Nomad is an easy-to-use, flexible, and performant workload orchestrator that can deploy a mix of microservice, batch, containerized, and non-containerized applications. Nomad is easy to operate and scale and has native Consul and Vault integrations.

https://www.nomadproject.io/

Other

14.84k stars 1.95k forks source link

Blocked evaluations happen, but blocked_evals.job.[cpu/memory] are always 0 #13740

Closed gavriel-hc closed 2 years ago

gavriel-hc commented 2 years ago

Nomad version

Output from nomad version 1.3.1

Operating system and Environment details

Nomad Enterprise 1.3.1 Linux amd64 running on AWS

Issue

Looking at metrics for blocked evaluations, the following are always 0:

nomad.nomad.blocked_evals.cpu
nomad.nomad.blocked_evals.memory
nomad.nomad.blocked_evals.job.cpu
nomad.nomad.blocked_evals.job.memory

However, we see examples where nomad.nomad.blocked_evals.total_blocked and nomad.nomad.blocked_evals.total_quota_limit are nonzero.

Expected Result

Metrics are nonzero

Actual Result

Metrics are always zero

schmichael commented 2 years ago

When a job cannot be scheduled due to a quota limit, only the total_quota_limit metric is incremented. Nomad does break down evals blocked by quotas by resource. The individual resource metrics are only incremented if there are not enough cluster resources. Currently quota resource usage is only exposed via the API and CLI (nomad quota status ...).
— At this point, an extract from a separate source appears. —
and BaO's 109 and 75.", "A doped cell is one arrangement, and not an average over them. In r²SCAN+rVV10, another shape of cell moved the permittivity of rutile Ti₆Al₂O₁₅ along c from 151 to 67. In PBEsol it moved the energy of quasi-random Ti₂Ga₃Ta₃O₁₆ by 75 meV per formula unit, more than its distance from anatase, and its gap from 1.75 to 2.30 eV. Dissolving Al₂O₃ in rutile costs 1.30 eV in its cell of 16 formula units, 20% less than in those of 8, 12 and 24. So the arrangement, and the cell's shape, can decide the sign of a change, and of a trend with the share."], "doubts": ["Some of these results are doubtful; see the notes after them."], "static_permittivity_normal_to_the_film": {"r²SCAN+rVV10": 550, "PBEsol": 240, "LDA": 400}, "static_permittivity_along_a_b_c": {"r²SCAN+rVV10": [340, 340, 339], "PBEsol": [209, 209, 248], "LDA": [280, 280, 295]}, "mean_static_permittivity": {"r²SCAN+rVV10": 339, "PBEsol": 222, "LDA": 285}, "principal_static_permittivities": {"r²SCAN+rVV10": [231, 235, 550], "PBEsol": [199, 210, 256], "LDA": [214, 238, 401]}, "optical_permittivity_along_a_b_c": {"PBEsol on the r²SCAN+rVV10 structure": [6.35, 6.35, 6.34], "PBEsol": [6.28, 6.28, 6.29], "LDA": [6.42, 6.42, 6.38]}, "normal to the film": {"static_permittivity's_numerical_range": {"r²SCAN+rVV10": [454, "no upper bound"], "PBEsol": [218, 273], "LDA": [349, 468]}, "permittivity_between_fields_of_±1_MV_per_cm": {"r²SCAN+rVV10": 299, "PBEsol": 330, "LDA": 249}, "polarisation_gained_in_each_field_uC_per_cm2": {"r²SCAN+rVV10": [38.07, 14.78], "PBEsol": [46.61, 11.61], "LDA": [27.15, 16.74]}, "energy_stored_in_each_field_J_per_cm3": {"r²SCAN+rVV10": [5.69, 5.45], "PBEsol": [5.0, 4.91], "LDA": [10.35, 6.59]}}, "soft_mode_along_a_b_c_per_cm": {"r²SCAN+rVV10": [67, 67, 67], "PBEsol": [105, 105, 91], "LDA": [77, 77, 77]}, "its_share_of_the_ions'_permittivity": {"r²SCAN+rVV10": [0.48, 0.48, 0.49], "PBEsol": [0.22, 0.22, 0.53], "LDA": [0.37, 0.37, 0.53]}, "the_cell's_lowest_and_highest_optical_vibration_per_cm": {"PBEsol": [41, 840]}, "gap_eV": {"r²SCAN+rVV10": 2.27, "PBEsol": 1.94, "LDA": 1.88, "HSE06": 3.38, "dielectric-dependent hybrid": 3.28}, "dielectric-dependent_hybrid's_share_of_exact_exchange": 0.158, "space_group": {"r²SCAN+rVV10": "Pm, with a polar distortion", "PBEsol": "Pm, with a polar distortion", "LDA": "Pm, with a polar distortion"}, "a_b_c_A": {"r²SCAN+rVV10": [3.887, 3.887, 3.886], "PBEsol": [3.883, 3.883, 3.88], "LDA": [3.847, 3.847, 3.841]}, "angles_deg": {"r²SCAN+rVV10": [88.8, 88.8, 88.8], "PBEsol": [88.8, 88.8, 88.7], "LDA": [88.7, 88.7, 88.6]}, "volume_per_formula_unit_A3": {"r²SCAN+rVV10": 58.68, "PBEsol": 58.45, "LDA": 56.81}, "mean_polar_shift_of_Ti_along_a_b_c_A": {"r²SCAN+rVV10": [-0.028, -0.028, -0.025], "PBEsol": [-0.043, -0.043, -0.037], "LDA": [-0.014, -0.014, -0.007]}, "polarisation_of_the_ions'_shifts_by_formal_charges_uC_per_cm2": {"r²SCAN+rVV10": 7.0, "PBEsol": 10.9, "LDA": 3.3}, "mean_angle_at_the_anions_that_join_octahedra_deg": {"r²SCAN+rVV10": 177.6, "PBEsol": 174.9, "LDA": 173.9}, "as_a_film": {"normal_along_a_b_c": [0.58, 0.58, 0.58], "mean_stress_in_the_plane_GPa": {"r²SCAN+rVV10": -8.1, "PBEsol": -7.4, "LDA": -8.1}, "energy_over_the_stress-free_cell_meV_per_formula_unit": {"r²SCAN+rVV10": 56.9, "PBEsol": 52.6, "LDA": 56.7}}, "what_explains_them_in_r²SCAN+rVV10": {"by_element": {"Ba": {"mean_bond_A": 2.769, "shortest_bond_A": 2.719, "coordination": 11.9, "largest_shift_A": 0.03, "mean_PBEsol_born_charge_along_a_b_c_e": [2.78, 2.78, 2.75]}, "Sr": {"mean_bond_A": 2.737, "shortest_bond_A": 2.68, "coordination": 11.9, "largest_shift_A": 0.04, "mean_PBEsol_born_charge_along_a_b_c_e": [2.57, 2.57, 2.57]}, "Ti": {"mean_bond_A": 1.941, "shortest_bond_A": 1.901, "coordination": 6.0, "largest_shift_A": 0.05, "mean_PBEsol_born_charge_along_a_b_c_e": [7.22, 7.22, 7.23]}, "O": {"largest_shift_A": 0.05, "mean_PBEsol_born_charge_along_a_b_c_e": [-3.28, -3.28, -3.28]}}, "framework's_bonds": {"ideal": 24, "lost": 0, "new": 0}, "valence_edge": {"over_the_mean_potential_at_the_oxygen_cores_eV": 122.22, "elements'_shares": {"O": 0.99}}, "conduction_edge": {"over_the_mean_potential_at_the_oxygen_cores_eV": 124.49, "elements'_shares": {"Ti": 0.93}}}, "changes": {"from": "perovskite SrTiO₃ with 1 Ba for Sr in 4 formula units, as a (111) film at 0% biaxial strain", "1000 over the static permittivity normal to the film": {"r²SCAN+rVV10": -2.4, "PBEsol": -0.7, "LDA": 0.5, "methods_agree_on_the_sign": "no"}, "1000 over the mean static permittivity": {"r²SCAN+rVV10": -2.1, "PBEsol": -1.2, "LDA": 1.2, "methods_agree_on_the_sign": "no"}, "the permittivity between fields of ±1 MV/cm normal to the film": {"r²SCAN+rVV10": -49.0, "PBEsol": -43.0, "LDA": -55.0, "methods_agree_on_the_sign": "yes"}, "the gap, in eV": {"r²SCAN+rVV10": -0.13, "PBEsol": -0.08, "LDA": -0.02, "HSE06": -0.13, "dielectric-dependent hybrid": -0.17, "methods_agree_on_the_sign": "too close to tell"}}, "r²SCAN+rVV10_structure": {"cell_A": [[3.928, 3.928, 0.08], [3.846, -3.846, 0.0], [-0.082, -0.082, -7.771]], "fractional_positions": {"Ba": "0.9986 0.0000 0.5006", "Sr": "0.9971 0.0000 0.0013; 0.4964 0.5000 0.5019; 0.4966 0.5000 0.0012", "Ti": "0.9970 0.5000 0.7545; 0.9937 0.5000 0.2495; 0.4972 0.0000 0.7544; 0.4940 0.0000 0.2496", "O": "0.0004 0.5000 0.4988; 0.0055 0.5000 0.9992; 0.2547 0.2527 0.7525; 0.5030 0.0000 0.4989; 0.2544 0.2520 0.2460; 0.5003 0.0000 0.9992; 0.2547 0.7473 0.7525; 0.2544 0.7480 0.2460; 0.7504 0.2516 0.7540; 0.7504 0.7484 0.7540; 0.7506 0.2518 0.2428; 0.7506 0.7482 0.2428"}}, "notes_on_the_results": {"doubts": ["In r²SCAN+rVV10 a vibration that carries a dipole is so soft that the static permittivity normal to the film is uncertain by more than 20%.", "The functionals differ more than twofold on the polarisation of its ions' shifts, so their static permittivities are for different states.", "The dopants have one of several orientations to the film, the same at every strain. In the stress-free cell, PBEsol's permittivity is 132 normal to this plane, and 132 to 272 over the planes that are equivalent without dopants or distortions.", "In r²SCAN+rVV10 and PBEsol a field of 1 MV/cm seems to switch the cell to another polarisation or form, which may even lie slightly lower, so the permittivity between the fields includes that jump, and may not be reversible.", "In r²SCAN+rVV10, PBEsol and the LDA the cell is polar, so its permittivity may be a frozen ferroelectric's, and far from that at room temperature."]}, "run_times": ["a search with the learned potential PET-MAD, 2 runs (20 atoms): 78 to 120 s each on 16 vCPUs (AMD EPYC, Intel Xeon).", "PBEsol relaxation in VASP, 4 runs (20 atoms): 140 to 312 s each on 16 vCPUs (AMD EPYC, Intel Xeon).", "PBEsol forces on displaced atoms in VASP, 8 runs (20 atoms): 679 to 1,934 s each on 16 vCPUs (AMD EPYC, Intel Xeon).", "r²SCAN+rVV10 relaxation in VASP, 3 runs (20 atoms): 731 to 1,581 s each on 16 vCPUs (AMD EPYC, Intel Xeon).", "PBEsol permittivity and Born charges by perturbation theory in VASP, 3 runs (20 atoms): 580 to 1,253 s each on 16 vCPUs (AMD EPYC, Intel Xeon).", "r²SCAN+rVV10 forces on displaced atoms in VASP, 7 runs (20 atoms): 598 to 849 s each on 16 vCPUs (AMD EPYC, Intel Xeon).", "r²SCAN+rVV10 relaxation under constant forces in VASP, 5 runs (20 atoms): 604 to 1,314 s each on 16 vCPUs (AMD EPYC, Intel Xeon).", "r²SCAN+rVV10 levels on a fine mesh in VASP (20 atoms): 459 s on 16 vCPUs (AMD EPYC).", "PBEsol relaxation under constant forces in VASP, 2 runs (20 atoms): 334 to 793 s each on 16 vCPUs (AMD EPYC).", "PBEsol levels on a fine mesh in VASP, 3 runs (20 atoms): 128 to 202 s each on 16 vCPUs (AMD EPYC, Intel Xeon).", "LDA relaxation in VASP, 2 runs (20 atoms): 344 to 547 s each on 16 vCPUs (AMD EPYC).", "LDA forces on displaced atoms in VASP, 3 runs (20 atoms): 137 to 762 s each on 16 vCPUs (AMD EPYC, Intel Xeon).", "LDA permittivity and Born charges by perturbation theory in VASP (20 atoms): 584 s on 16 vCPUs (AMD EPYC).", "LDA relaxation under constant forces in VASP, 2 runs (20 atoms): 308 to 507 s each on 16 vCPUs (AMD EPYC).", "LDA levels on a fine mesh in VASP (20 atoms): 184 s on 16 vCPUs (AMD EPYC).", "HSE06 single point in VASP, 2 runs (20 atoms): 311 to 401 s each on 32 vCPUs (Intel Xeon).", "dielectric-dependent hybrid single point in VASP (20 atoms): 265 s on 32 vCPUs (Intel Xeon)."]}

If there's a particular place (eg new metrics) you'd like to see metrics, let us know! Please open a new enhancement issue (and mention this issue so folks can get the context if desired).

If I missed something, please don't hesitate to reopen this issue!

gavriel-hc commented 2 years ago

@schmichael I see, thanks for explaining. The reason we wanted to use it is that we wanted to alert on blocked evaluations for a specific job/namespace, and this seemed like a potential proxy metric we could use for that. It sounds like there is no existing Nomad metric for doing something like that?

gavriel-hc commented 2 years ago

Also the docs are vague here in that respect. They just say Amount of CPU shares requested by blocked evals of a job. Perhaps worth updating to Amount of CPU shares requested by blocked evals of a job when there are not enough cluster resources (and same for the other CPU metric and both memory metrics).

schmichael commented 2 years ago

It sounds like there is no existing Nomad metric for doing something like that?

nomad.nomad.blocked_evals.total_blocked should always be nonzero when an evaluation is blocked for any reason (cluster resources or quota limits).

Also the docs are vague here in that respect.

Agreed. I'll clarify.

gavriel-hc commented 2 years ago

nomad.nomad.blocked_evals.total_blocked should always be nonzero when an evaluation is blocked for any reason (cluster resources or quota limits).

True, but unfortunately that one is only tagged with host.

schmichael commented 2 years ago

True, but unfortunately that one is only tagged with host.

If you're not in cahoots with @protochron we all need to buy lottery tickets because they just opened #13759 about the node version of these metrics! I even misunderstood at first and thought everything was working as intended, but as all of you have pointed out: we seem to be missing the node/datacenter version of the blocked_eval resources metrics!

github-actions[bot] commented 1 year ago

I'm going to lock this issue because it has been closed for 120 days ⏳. This helps our maintainers find and focus on the active issues. If you have found a problem that seems similar to this, please open a new issue and complete the issue template so we can capture all the details necessary to investigate further.